### Given passage:
Detailed review of the 2004 draft ACOSS standards by national science standards expert Lawrence S. Lerner

Outline

Introduction
Lerner's comments in Word format
Lerner's "General Comments on Alabama Draft Science Standards, October 2004" (HTML format)
Comments by Lerner on the text of the Alabama evolution disclaimer (HTML format)

Introduction

In 2000, Lawrence S. Lerner reviewed the science standards for all 50 states for the Thomas B. Fordham Institute, a conservative-leaning educational policy group. In "Good Science, Bad Science: Teaching Evolution in the States," Lerner concluded that "[m]ore than one-third of the states get low grades for the standards they have developed for teaching evolution." In 2000, he gave Alabama's science standards a 68%, equalling a "D."

Lerner kindly agreed to review the draft Alabama science standards, and has allowed Alabama Citizens for Science Education to reproduce them here. In a general evaluation, he gives the draft standards a 40% grade (F), and on the treatment of evolution he gives Alabama a negative score (F-minus), concluding:


[T]he Alabama draft shares with the now discarded Kansas standards of 2000 the dubious distinction of a negative score for the treatment of evolution.

Lerner's comments have been submitted to the Alabama Board of Education, and are available as a series of Word documents below. Excerpts in HTML are also provided.


Lerner's comments in Word format

(Right-click, Save As for each file to avoid browser crashes)


Lerner's "General Comments on Alabama Draft Science Standards, October 2004"

Lerner's summary comments are available below. For the footnotes, Appendix A and B, and rating system, see the Word version (AL_comments_eval_10-041.doc).


General Comments on Alabama Draft Science Standards, October 2004

Attached are the draft documents to which I have added detailed comments throughout. It has been my intent from the beginning to evaluate the draft according to two sets of criteria. The first is the one I used in making overall evaluations of many state science standards in two publications;1,2 these criteria, as slightly modified in Reference 2, are set forth in Appendix A below. The second set is the one I used in evaluating the treatment of evolution in the science standards of 49 states and the District of Columbia;3 these criteria are set forth in Appendix B below.

I was disappointed to find that the draft standards are so badly written and so unsatisfactory in every way that the application of these criteria is of limited utility. I have nevertheless applied them, with the results given in Tables I and II respectively.

Table I: General Evaluation
Criterion Grade
A.11
A.22
A.3 0
A.4 1
B.1 3
B.2 1
B.3 1
C.1 1
C.2 2
C.3 2
C.4 2
C.5 0
C.6 1
C.7 1
C.8 1
C.9 1
D.1 0
D.2 0
D.3 0
D.4.a 1
D.4.b 1
E.1 0
E.2 3
E.3 3
E.4 2
Total 30
Percentage
Score
40%
Letter Grade F (< 65%, very
unsatisfactory)

### Study questions:
**A)** According to the review of the draft Alabama science standards, for which organization did Lawrence S. Lerner review the science standards of all 50 states in 2000?
**B)** List the four entries that appear under the heading "Outline" in the review of the draft Alabama science standards.
**C)** Decide whether each of these statements agrees with the review of the draft Alabama science standards, answering yes or no and quoting the words that settle it: (i) Lerner gave Alabama's science standards a score of 68% in 2000. (ii) Lerner's comments have yet to be submitted to the Alabama Board of Education. (iii) The Word version is the place to look for the footnotes.

### Supplied data:
Relaxed surfaces of NbBi2NaO6 (Pa-3)

Miller indices refer to the conventional cell with roughly a = 8.6 Å. A slab's termination, or an adsorbate's site, needn't be the most stable one. Unless it was free, the lattice is the bulk crystal's, which may come from another functional.

A (100) slab (16 Bi, 8 Na, 8 Nb and 48 O atoms), relaxed in r2SCAN with the first 40 atoms held:
80
Lattice="8.5803 0 0 0 8.5803 0 0 0 31.5645" pbc="T T F"
O 8.251 0.333 11.7
O 4.619 4.623 11.7
Bi 2.537 1.753 11.884
Bi 1.753 6.043 11.884
O 1.937 0.329 13.304
O 3.957 2.353 13.308
O 2.353 4.619 13.304
O 0.333 6.643 13.308
Nb 0 0 13.637
Na 4.29 0 13.637
Na 0 4.29 13.637
Nb 4.29 4.29 13.637
O 8.247 1.937 13.966
O 6.227 3.961 13.971
O 4.623 6.227 13.966
O 6.643 8.251 13.971
Bi 6.828 2.537 15.39
Bi 6.043 6.828 15.39
O 3.961 3.957 15.574
O 0.329 8.247 15.574
O 8.251 3.957 15.99
O 4.619 8.247 15.99
Bi 2.537 2.537 16.175
Bi 1.753 6.828 16.175
O 3.957 1.937 17.598
O 1.937 3.961 17.594
O 0.333 6.227 17.598
O 2.353 8.251 17.594
Na 0 0 17.927
Nb 4.29 0 17.927
Nb 0 4.29 17.927
Na 4.29 4.29 17.927
O 6.227 0.329 18.261
O 8.247 2.353 18.256
O 6.643 4.619 18.261
O 4.623 6.643 18.256
Bi 6.828 1.753 19.68
Bi 6.043 6.043 19.68
O 3.961 0.333 19.864
O 0.329 4.623 19.864
O 8.543 3.902 7.557
O 4.327 8.192 7.557
Bi 1.599 2.514 8.121
Bi 2.691 6.804 8.121
O 3.9 2.18 8.859
O 0.39 6.471 8.859
O 2.057 4.287 9.108
O 2.233 8.577 9.108
Nb 4.39 0.465 9.215
Nb 8.48 4.755 9.215
Na 4.333 4.217 9.399
Na 8.537 8.507 9.399
O 6.293 0.58 9.618
O 6.578 4.871 9.618
O 0.093 2.364 9.702
O 4.197 6.654 9.702
Bi 7.103 1.94 11.047
Bi 5.768 6.23 11.047
O 4.024 0.452 11.214
O 0.266 4.742 11.214
O 8.315 0.452 20.351
O 4.556 4.742 20.351
Bi 2.812 1.94 20.518
Bi 1.478 6.23 20.518
O 2.003 0.58 21.947
O 4.383 2.364 21.863
O 2.287 4.871 21.947
O 8.488 6.654 21.863
Na 0.043 4.217 22.165
Na 4.247 8.507 22.165
Nb 0.1 0.465 22.349
Nb 4.19 4.755 22.349
O 6.347 4.287 22.457
O 6.524 8.577 22.457
O 8.191 2.18 22.706
O 4.68 6.471 22.706
Bi 5.889 2.514 23.444
Bi 6.981 6.804 23.444
O 4.253 3.902 24.007
O 0.037 8.192 24.007

A (111) slab (24 Bi, 12 Na, 12 Nb and 72 O atoms), relaxed in r2SCAN with the first 44 atoms held:
120
Lattice="12.1344 0 0 6.0672 10.5087 0 0 0 29.6815" pbc="T T F"
Na 0 0 12.364
Na 6.067 0 12.364
Na 3.034 5.254 12.364
Na 9.101 5.254 12.364
O 11 4.161 13.34
O 15.165 7.446 13.34
O 10.238 9.41 13.34
Bi 8.546 1.431 13.376
Bi 3.034 2.392 13.376
Bi 6.622 6.685 13.376
O 6.536 1.92 13.725
O 4.462 3.889 13.725
O 13.737 3.887 13.72
O 7.204 4.7 13.725
O 8.632 7.177 13.72
O 14.034 9.953 13.72
O 12.137 1.651 14.105
O 7.495 9.681 14.105
O 16.77 9.686 14.105
Bi 12.134 7.006 14.282
Nb 6.067 3.503 14.841
Nb 12.134 3.503 14.841
Nb 9.101 8.757 14.841
Nb 15.168 8.757 14.841
Bi 0 0 15.4
O 12.131 5.355 15.577
O 10.706 7.834 15.577
O 13.566 7.829 15.577
O 4.93 2.306 15.957
O 7.673 3.117 15.957
O 10.532 3.119 15.962
O 5.599 5.086 15.957
O 16.302 7.562 15.962
O 9.569 10.337 15.962
Bi 5.512 0.32 16.306
O 13.268 2.845 16.341
Bi 9.101 4.614 16.306
Bi 3.588 5.575 16.306
O 7.964 8.104 16.341
O 15.171 10.068 16.341
Na 3.034 1.751 17.318
Na 9.101 1.751 17.318
Na 6.067 7.006 17.318
Na 12.134 7.006 17.318
Na 12.383 3.461 7.664
Na 15.519 8.698 7.73
O 3.687 0.219 8.235
O 10.42 2.802 8.334
O 10.958 7.071 8.381
O 5.301 7.877 8.463
O 2.053 2.631 8.69
O 9.027 0.168 8.753
O 13.6 8.193 8.763
Bi 9.389 5.852 8.954
O 6.335 5.149 9.081
O 12.855 5.151 9.101
O 7.581 2.335 9.161
O 8.064 7.427 9.242
O 4.739 2.749 9.343
Bi 7.022 0.157 9.443
Bi 6.329 10.177 9.357
Nb 3.35 1.349 9.51
Bi 2.746 4.449 9.527
Nb 9.589 1.872 9.603
Nb 12.431 7.089 9.632
Nb 6.188 6.949 9.78
Bi 6.345 3.547 10.403
O 1.896 0.321 10.52
O 11.115 1.015 10.467
O 10.667 5.815 10.765
O 11.776 8.509 10.825
O 4.499 6.456 10.898
O 6.042 8.773 10.854
O 4.463 0.516 10.979
O 9.532 3.237 11.037
O 13.81 6.538 11.037
O 8.008 0.793 11.298
O 2.817 3.191 11.332
Bi 11.559 3.929 11.318
Bi 15.322 8.028 11.33
Bi 9.704 9.075 11.303
O 7.179 6.211 11.46
O 8.929 3.869 18.218
O 4.771 0.478 18.345
Bi 8.565 8.285 18.335
Bi 12.683 3.154 18.389
O 3.97 6.311 18.367
Bi 15.245 9.457 18.406
O 2.671 3.43 18.647
O 6.551 8.854 18.56
O 7.57 0.416 18.684
O 7.968 6.331 18.79
O 10.35 0.714 18.926
O 1.073 1.116 18.857
Bi 6.519 3.081 19.007
O 10.798 5.993 18.97
O 12.619 8.308 19.301
O 5.044 4.34 19.812
Nb 9.175 5.06 19.942
O 13.376 5.141 19.921
Nb 6.254 10.285 20.005
Bi 5.2 6.909 20.109
Nb 12.493 10.114 20.101
Bi 3.648 1.013 20.222
Nb 3.114 4.539 20.239
O 16.854 8.986 20.348
O 5.778 1.66 20.522
O 10.434 3.621 20.468
Bi 12.017 6.612 20.533
O 7.647 3.954 20.578
Bi 9.747 1.67 20.805
O 7.77 9.754 20.869
O 10.737 9.788 20.963
O 15.695 6.17 21.177
O 11.628 0.991 21.329
O 9.444 6.26 21.301
O 13.689 10.016 21.366
O 3.195 3.226 21.485
Na 5.625 3.467 21.934
Na 9.202 8.401 21.916

A (201) slab (24 Bi, 12 Na, 12 Nb and 72 O atoms), relaxed in r2SCAN with the first 44 atoms held:
120
Lattice="8.5803 0 0 0 19.1861 0 0 0 25.9807" pbc="T T F"
O 0.333 2.252 10.871
Bi 6.828 16.835 10.896
Bi 2.537 6.189 11.247
O 4.623 1.585 11.273
O 4.623 11.551 11.459
O 2.353 13.285 11.586
Bi 2.537 16.484 11.598
O 3.961 18.022 11.696
O 1.937 4.281 11.88
Nb 0 3.837 12.031
Na 4.29 3.837 12.031
O 0.329 9.025 11.994
Na 0 13.43 12.031
Nb 4.29 13.43 12.031
O 8.251 17.836 12.068
O 6.643 3.394 12.182
O 4.619 8.839 12.366
Bi 6.043 10.377 12.464
O 6.227 13.575 12.476
O 3.957 15.31 12.603
Bi 6.043 1.486 12.815
O 3.957 6.089 12.789
O 8.247 5.423 13.192
Bi 1.753 10.026 13.166
O 8.247 15.388 13.378
Bi 1.753 1.135 13.517
O 1.937 17.122 13.504
O 0.329 2.673 13.615
O 2.353 8.118 13.799
Na 0 7.674 13.95
Nb 4.29 7.674 13.95
O 3.961 12.862 13.913
Nb 0 17.268 13.95
Na 4.29 17.268 13.95
O 4.619 2.487 13.987
O 6.227 7.231 14.101
O 8.251 12.676 14.285
Bi 6.828 14.214 14.383
O 6.643 17.413 14.395
O 0.333 19.147 14.522
Bi 6.828 5.323 14.734
O 0.333 9.926 14.708
O 4.623 9.26 15.11
Bi 2.537 13.863 15.084
O 7.331 15.348 7.199
O 4.877 4.379 7.28
O 1.564 16.696 7.253
Bi 2.5 18.771 7.489
O 3.35 13.557 7.741
O 2.251 5.676 7.785
O 8.141 3.474 7.933
Bi 2.522 9.313 7.92
Na 0.02 5.933 7.978
Nb 0.182 15.742 8.125
Nb 3.985 5.837 8.197
O 4.195 7.697 8.242
Na 3.548 15.677 8.184
O 1.021 0.741 8.389
O 0.541 10.422 8.412
Bi 4.999 12.667 8.407
O 3.838 10.843 8.494
O 3.924 1.029 8.664
Bi 6.222 3.659 8.774
O 6.315 5.779 8.832
Bi 1.245 2.781 8.977
O 0.65 14.291 9.24
O 3.258 17.806 9.211
O 8.278 7.782 9.435
O 8.273 17.019 9.444
Bi 1.825 12.519 9.604
O 2.118 9.06 9.948
O 3.948 5.205 10.021
O 6.21 18.695 10.021
Na 4.466 9.401 10.127
Nb 0.084 9.676 10.085
Nb 4.419 0.037 10.151
Na 8.481 0.079 10.18
O 4.676 13.933 10.159
O 8.319 5.033 10.482
Bi 6.992 6.707 10.602
O 6.712 9.717 10.572
O 0.358 11.449 10.886
O 4.648 0.063 15.095
O 2.422 1.795 15.409
Bi 2.702 4.805 15.378
O 4.028 6.479 15.499
Na 4.191 11.433 15.801
Nb 0.128 11.475 15.83
O 0.386 16.764 15.821
Nb 4.374 1.835 15.896
Na 0.176 2.11 15.853
O 6.409 2.452 16.033
O 8.238 6.307 15.96
O 1.92 12.003 15.96
Bi 6.115 18.179 16.377
O 3.987 3.729 16.546
O 3.983 13.679 16.536
O 4.94 16.407 16.741
O 7.548 12.892 16.77
Bi 5.535 8.731 17.004
O 2.025 5.732 17.149
Bi 1.931 7.853 17.207
O 8.214 10.482 17.317
O 8.128 0.669 17.486
O 4.832 1.09 17.568
O 5.312 10.771 17.592
Bi 0.709 18.03 17.574
O 8.485 3.814 17.738
Nb 8.275 5.674 17.784
Na 7.838 15.021 17.797
Nb 4.472 14.956 17.856
Na 4.31 5.579 18.003
O 3.851 8.037 18.047
Bi 6.812 2.198 18.06
O 6.541 5.835 18.196
O 7.64 17.14 18.24
Bi 6.79 11.926 18.491
O 0.587 7.133 18.7
O 5.854 14.001 18.728
O 3.041 15.35 18.782

A (210) slab (24 Bi, 12 Na, 12 Nb and 72 O atoms), relaxed in r2SCAN with the first 48 atoms held:
120
Lattice="8.5803 0 0 0 19.1861 0 0 0 26.3613" pbc="T T F"
Bi 6.043 1.486 11.247
Bi 6.828 11.079 11.247
O 3.961 6.091 11.277
O 0.329 15.684 11.277
O 8.251 5.719 11.463
O 4.619 15.312 11.463
Bi 1.753 0.784 11.598
Bi 2.537 10.377 11.598
O 3.957 8.835 11.698
O 0.333 18.428 11.698
O 6.643 3.392 11.886
O 6.227 12.985 11.886
Nb 0 3.837 12.031
Na 4.29 3.837 12.031
Na 0 13.43 12.031
Nb 4.29 13.43 12.031
O 1.937 4.283 12.176
O 2.353 13.876 12.176
O 8.247 8.433 12.364
O 4.623 18.026 12.364
Bi 6.828 6.891 12.464
Bi 6.043 16.484 12.464
O 0.329 1.956 12.599
O 3.961 11.549 12.599
O 4.619 1.583 12.785
Bi 2.537 6.189 12.815
O 8.251 11.177 12.785
Bi 1.753 15.782 12.815
O 2.353 0.151 13.506
O 1.937 9.744 13.506
Na 0 0 13.95
Nb 4.29 0 13.95
O 8.247 4.409 13.911
Nb 0 9.593 13.95
Na 4.29 9.593 13.95
O 4.623 14.002 13.911
O 3.957 5.184 13.989
O 0.333 14.777 13.989
O 6.643 9.442 14.393
O 6.227 19.035 14.393
Bi 6.828 3.404 15.084
O 0.329 8.01 15.114
Bi 6.043 12.997 15.084
O 3.961 17.603 15.114
O 4.619 7.637 15.3
O 8.251 17.231 15.3
Bi 2.537 2.702 15.435
Bi 1.753 12.296 15.435
O 4.392 0.973 7.045
O 7.956 10.989 7.049
Bi 6.604 17.976 7.601
O 5.258 3.64 7.653
Na 5.698 10.985 7.658
O 2.407 11.923 7.683
Bi 2.868 18.42 7.685
O 5.47 13.372 7.796
O 2.298 3.315 7.874
Bi 2.449 8.957 7.932
O 0.118 13.617 7.948
O 8.134 5.401 8.114
Nb 3.938 2.365 8.16
Nb 0.493 11.728 8.188
O 7.657 16.291 8.31
Bi 3.464 13.644 8.413
O 4.673 17.575 8.391
Na 0.516 1.694 8.516
O 4.952 6.506 8.631
O 2.6 0.829 8.926
O 4.264 9.321 8.922
Bi 6.271 4.902 9.042
Bi 7.042 14.289 9.018
O 7.872 18.923 8.966
Bi 1.34 4.871 9.086
O 1.037 9.959 9.086
O 2.359 7.496 9.423
O 1.737 17.375 9.358
O 8.087 12.083 9.907
O 4.616 2.417 9.976
O 0.275 3.323 10.093
Nb 4.372 7.639 10.082
Na 0.058 7.958 10.089
O 3.965 12.724 10.156
Nb 8.572 17.294 10.177
Na 3.897 17.146 10.403
O 6.256 7.666 10.602
O 6.672 17.124 10.592
O 4.074 1.227 15.489
O 0.441 10.651 15.522
O 6.65 14.885 15.532
Na 0.241 5.664 15.57
O 6.372 5.332 15.858
Nb 4.15 5.814 16.011
Nb 8.569 15.398 15.983
O 0.136 3.437 16.164
O 2.335 6.349 16.223
Bi 6.114 8.637 16.278
O 0.214 13.336 16.262
O 1.933 15.516 16.31
Bi 6.547 18.042 16.29
O 3.87 3.966 16.489
O 4.666 10.19 16.482
Bi 2.83 17.39 16.888
Bi 1.234 7.994 16.983
O 7.699 0.459 17.126
O 5.153 13.031 17.059
O 1.867 1.831 17.222
O 6.594 3.064 17.398
O 2.366 11.99 17.503
Nb 8.525 2.097 17.646
O 8.306 6.74 17.596
Na 4.558 2.027 17.666
O 4.904 6.32 17.68
Nb 4.202 11.551 17.734
O 8.073 15.625 17.725
Na 5.818 15.106 17.799
O 4.473 16.842 17.858
Bi 6.759 5.19 18.048
Na 1.151 13.947 18.275
O 8.549 2.601 19.312
O 4.613 11.214 19.383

### Answers for the tasks:
**A)** The Thomas B. Fordham Institute.

**B)**
- Introduction
- Lerner's comments in Word format
- Lerner's "General Comments on Alabama Draft Science Standards, October 2004" (HTML format)
- Comments by Lerner on the text of the Alabama evolution disclaimer (HTML format)

**C)**
(i) Yes: "In 2000, he gave Alabama's science standards a 68%"
(ii) No: "Lerner's comments have been submitted to the Alabama Board of Education"
(iii) Yes: "For the footnotes, Appendix A and B, and rating system, see the Word version"